Bobby’s Burger Place, a fast-casual restaurant chain created by Food Network star Bobby Flay, announced on Monday plans to raise $15 million by reaching out to everyday investors through a simplified public offering process.

Created in 2008 by Flay, Bobby’s Burger Palace has sought to carve out a niche in the hugely competitive burger business, with rivals ranging from the fast-food giants to fast-growing chains such as Shake Shack, Five Guys, and Smashburger. Bobby’s Burger Palace is decidedly smaller — it counts just 17 locations, mainly on the East Coast, after nearly a decade in business — but the company said it is ready to make a bolder move, using money from its public offering to expand not just in the United States, but internationally.

For that, the company plans to offer its shares under Regulation A+, Title IV of the American JOBS Act signed by President Barack Obama in 2012 and rolled out in 2015 that allows companies seeking to raise between $3 million and $50 million the chance of wooing a broader group of investors.

“While a traditional public offering is generally reserved for large institutional investors and only the clients of the investment bank, we are taking advantage of new regulations to level the playing field for all investors to participate concurrently in our IPO,” Laurence Kretchmer, managing partner of Bobby’s Burger Place, said in a statement.

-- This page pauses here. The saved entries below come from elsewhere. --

According to ML-r2SCAN+rVV10, the Tl(0001)–rutile-type OsO<sub>2</sub>(110) interface (remark: this method failed a lab check) has a work of separation of 1.53 J/m².
According to ML-r²SCAN, Li<sub>3</sub>InF<sub>6</sub> (space group #6) has an energy of formation of -3.05 eV per atom.
At the ML-r2SCAN+rVV10 with HSE06 band edges level, the cubic TiIr<sub>3</sub>(100)/antiperovskite Na<sub>3</sub>OCl(100) interface (remark: this method failed a lab check) shows an electron barrier of 0.26 eV.
At the ML-r²SCAN level, a dilute Ga solute in ω-hafnium shows a heat of solution from its element of -0.55 eV.
According to ML-G0W0 with spin-orbit coupling, Cs<sub>2</sub>Ba<sub>2</sub>SbAsO<sub>6</sub> (space group #147) has an estimated band gap of 5.12 eV.
According to ML-r²SCAN, Na<sub>3</sub>Tl<sub>2</sub>InO<sub>6</sub> (space group #12) has a mean electron mass of 0.29 electron masses.
According to ML-r2SCAN+rVV10, InAsTe (space group #62) (remark: without LO-TO splitting) has a top optical phonon of 234 cm⁻¹.
At the ML-HSEsol level, SrHf<sub>2</sub>GeS<sub>6</sub> (space group #31) (remark: without LO-TO splitting) shows a top optical phonon of 389 cm⁻¹.
According to ML-r2SCAN+rVV10, Fm-3m PbTe(100) on I-42d ZnGeAs2(110), fit 2 (remark: this method failed a lab check) has a work of separation of 0.44 J/m².
According to ML-r²SCAN, Gd<sub>17</sub>Sn<sub>2</sub>Bi<sub>3</sub>Ru<sub>2</sub>O<sub>37</sub> (space group #166) has an estimated band gap of 0.77 eV.
At the ML-GGA-PBEsol level, the SrMgHgP<sub>2</sub> (131) surface (space group #12) shows an ionization potential of 4.01 eV.
At the ML-r²SCAN level, Mg2AlGa (space group P4/mmm) shows an estimated band gap of 0.00 eV.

Estimates from a network trained on simulations for possibly hypothetical materials (not first-principles results):

ML-DFT (r2SCAN) gives non-crystalline SiAlLaOxNy (Si:Al:La = 43:43:14, O:N = 74:26) (remark: a learned potential made the glass) a static dielectric constant ε_0 of 10.1.
ML-r2SCAN+rVV10 predicts that a film of NbGa₃(001) (I4/mmm) on CoSn(0001) (P6/mmm) (remark: this method failed a lab check) has a work of separation of 3.60 J/m².
ML-HSE06 + SOC predicts that an In₀.₃₇₅Al₀.₃₇₅Ga₀.₂₅As/GaAs₀.₄₃₇₅Sb₀.₅₆₂₅ heterostructure, coherently strained to (001)-oriented InAs (remark: this method failed a lab check) has a VBM of the first layer relative to the second layer of -0.46 eV.
ML-DFT (r2SCAN) predicts that non-crystalline Si₀.₅₅B₀.₂₉P₀.₁₆O₁.₉₃₅ (remark: a learned potential made the glass) has a static dielectric constant ε_0 of 3.85.
ML-DFT (r2SCAN) gives the Ru–V antisite pair in RuV₂O₇ [Pa-3, cubic] (charge: 0) a site-exchange energy for two neighboring atoms of 1.98 eV.
ML-DFT (r2SCAN) gives the (001) facet of sodium bismuth sulfide (NaBiS₂) [C2/c, monoclinic] (from the bulk band edges) an ionization energy of 4.67 eV.
ML-r2SCAN with HSE06 band edges predicts that a Si dopant on a Ga site (Si_Ga) in YGaO₃ [Pnma, orthorhombic] (growth conditions most conducive to defect formation) (remark: further charges may be stable) has a formation energy ΔE_f with the Fermi level at the center of the bandgap of 0.26 eV.
ML-r2SCAN with HSE06 band edges predicts that an O dopant on an As site (O_As) in MgAs₄ [P4₁2₁2, tetragonal] (remark: further charges may be stable) has a trap level E_t − E_v (+/0) of 0.30 eV.
ML-r2SCAN+rVV10 predicts that ThCu₅Ga(112) surface [Pnma, orthorhombic] has a WF of 4.03 eV.
ML-DFT (r2SCAN) gives InGa₄As₅(120) surface [I-4, tetragonal] an E_surf of 0.70 J/m².
ML-hybrid DFT (HSE06) gives NaPdScF₆(0001) surface [P-31c, trigonal] (from the bulk band edges) an ionization energy of 8.92 eV.
ML-DFT (r2SCAN) gives LaCuSnGePt [P4/mmm, tetragonal] an intrinsic resistivity at 300 K of 18.2 micro-ohm cm.
ML-DFT (r2SCAN) gives V₃W₂O₁₂(010) surface [Pbcn, orthorhombic] a WF of 5.84 eV.
ML-HSE06 + SOC gives In0.9375Ga0.0625As/AlSb on InAs(001) (remark: this method failed a lab check) a CBM of the second layer relative to the first layer of 1.37 eV.
ML-r2SCAN+rVV10 gives a film of W₅Si₃(100) (I4/mcm) on Pt(111) (Fm-3m) (remark: this method failed a lab check) a work of separation of 4.27 J/m².
ML-DFT (r2SCAN) predicts that AlGaAs₂(001) contacted by C₄₉-TiSi₂ has an energy per unit interface area of 0.77 J/m².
Estimates from a network trained on simulations for known or invented materials (not first-principles results):

BaSr3Ca2W2N8 (Fddd) (at 300 K) was studied in ML-r2SCAN, where its phonon thermal conductivity of the isotopically pure crystal equals 1.60 W/m·K.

Estimates, from a fitted model

For each compound: ML-estimated electron work function [eV]; ML-estimated Debye temperature θ_D [K]; ML-estimated enthalpy of formation [eV/atom]; ML-estimated volume per atom [Å³ per atom]; ML-estimated bulk modulus [GPa]
ISeTb is 4.7 158 -1.92 34.4 24.0
Mn0.75Zr0.25 is 3.9 376 -0.20 14.71 123
CLiO is 4.7 492 -1.34 10.17 40.3
La0.48Sr0.52B6 is 2.6 848 -0.46 10.07 170
Rb2Cu3S4 is 3.8 223 -0.68 22.1 35.5
As3CrHo2 is 3.9 283 -1.12 20.5 89
SnH5CI2.6Br0.4N2 is 4.9 146 -0.31 20.5 10.0
WS0.92O0.08Br4 is 5.3 117 -0.60 30.1 11.8
La0.4Ho0.6B6.09 is 3.2 722 -0.49 9.82 178
AgGeS4Y is 5.3 259 -1.10 22.1 49.6
MnSn5Te7 is 4.7 178 -0.32 30.6 37.9
CH6NTiCl3 is 5.0 253 -0.76 13.52 11.9
Al2Ni is 4.6 491 -0.47 14.57 122
La0.6Sr0.4MnO3 is 4.7 483 -2.81 11.67 150
GeBi0.89Sb1.11Te4 is 5.0 167 -0.20 30.7 35.4
Sm0.91Sr0.09Mn6 is 3.5 340 -0.07 15.48 83
Co4Gd2MgSi4 is 4.1 397 -0.65 15.49 118
Ta2AsS10 is 5.4 190 -0.57 24.4 15.1
In2Ni6Se6 is 4.6 235 -0.41 18.14 67
S2SbTeTl is 5.0 153 -0.29 27.9 25.0
Sn3Y4 is 3.6 261 -0.83 28.0 63
CrS0.93P0.07 is 4.8 366 -0.82 15.26 85
SnS0.2Se1.8 is 5.3 186 -0.44 25.5 33.7
Ge2Mn is 4.5 390 -0.07 15.04 93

While the Regulation A+ is good for young companies seeking to avoid the compliance and paperwork costs associated with a traditional IPO, the process can pose higher risks for investors, analysts say. According to WR Hambrecht + Co, an advisory firm in San Francisco, companies under Regulation A+ don’t have to present audited financial statements, prompting investors to conduct due diligence on their own, especially if the public offering is not backed by a major bank.

In a news release, Bobby’s Burger Palace said the investment bank TriPoint Global Equities, working through its online division, would act as the lead selling agent for the offering. For now, the company said it is officially “testing the waters” to see if there is enough investor interest in an offering.

Bobby’s Burger Palace has tried to set itself apart from rivals by offering cooked-to-order burgers, hand-cut french fries and milk shakes blended from proprietary ice cream. But analysts questioned whether Flay’s celebrity would translate internationally.

“I think that the market is highly competitive and the founder and chef is well-known in the Northeast, but I don’t know how this will play internationally,” said Leslie Pfrang, partner of Class V Group, an IPO advisory firm. “Most of their restaurants are in casinos and malls, so not even stand-alone. On one side, you have Shake Shack, Five Guys, and also more traditional companies trying to get their act together. And you also have a lot going on in the food industry. There’s a lot of disruption in the dining segment.”

The company offered no details about its finances in a news release and said an official offering statement related to the IPO had not yet been filed with the SEC. Executives did not respond to a request for comment.

The company said it ultimately hoped to start trading at the New York Stock Exchange under the ticker symbol “FLAY.”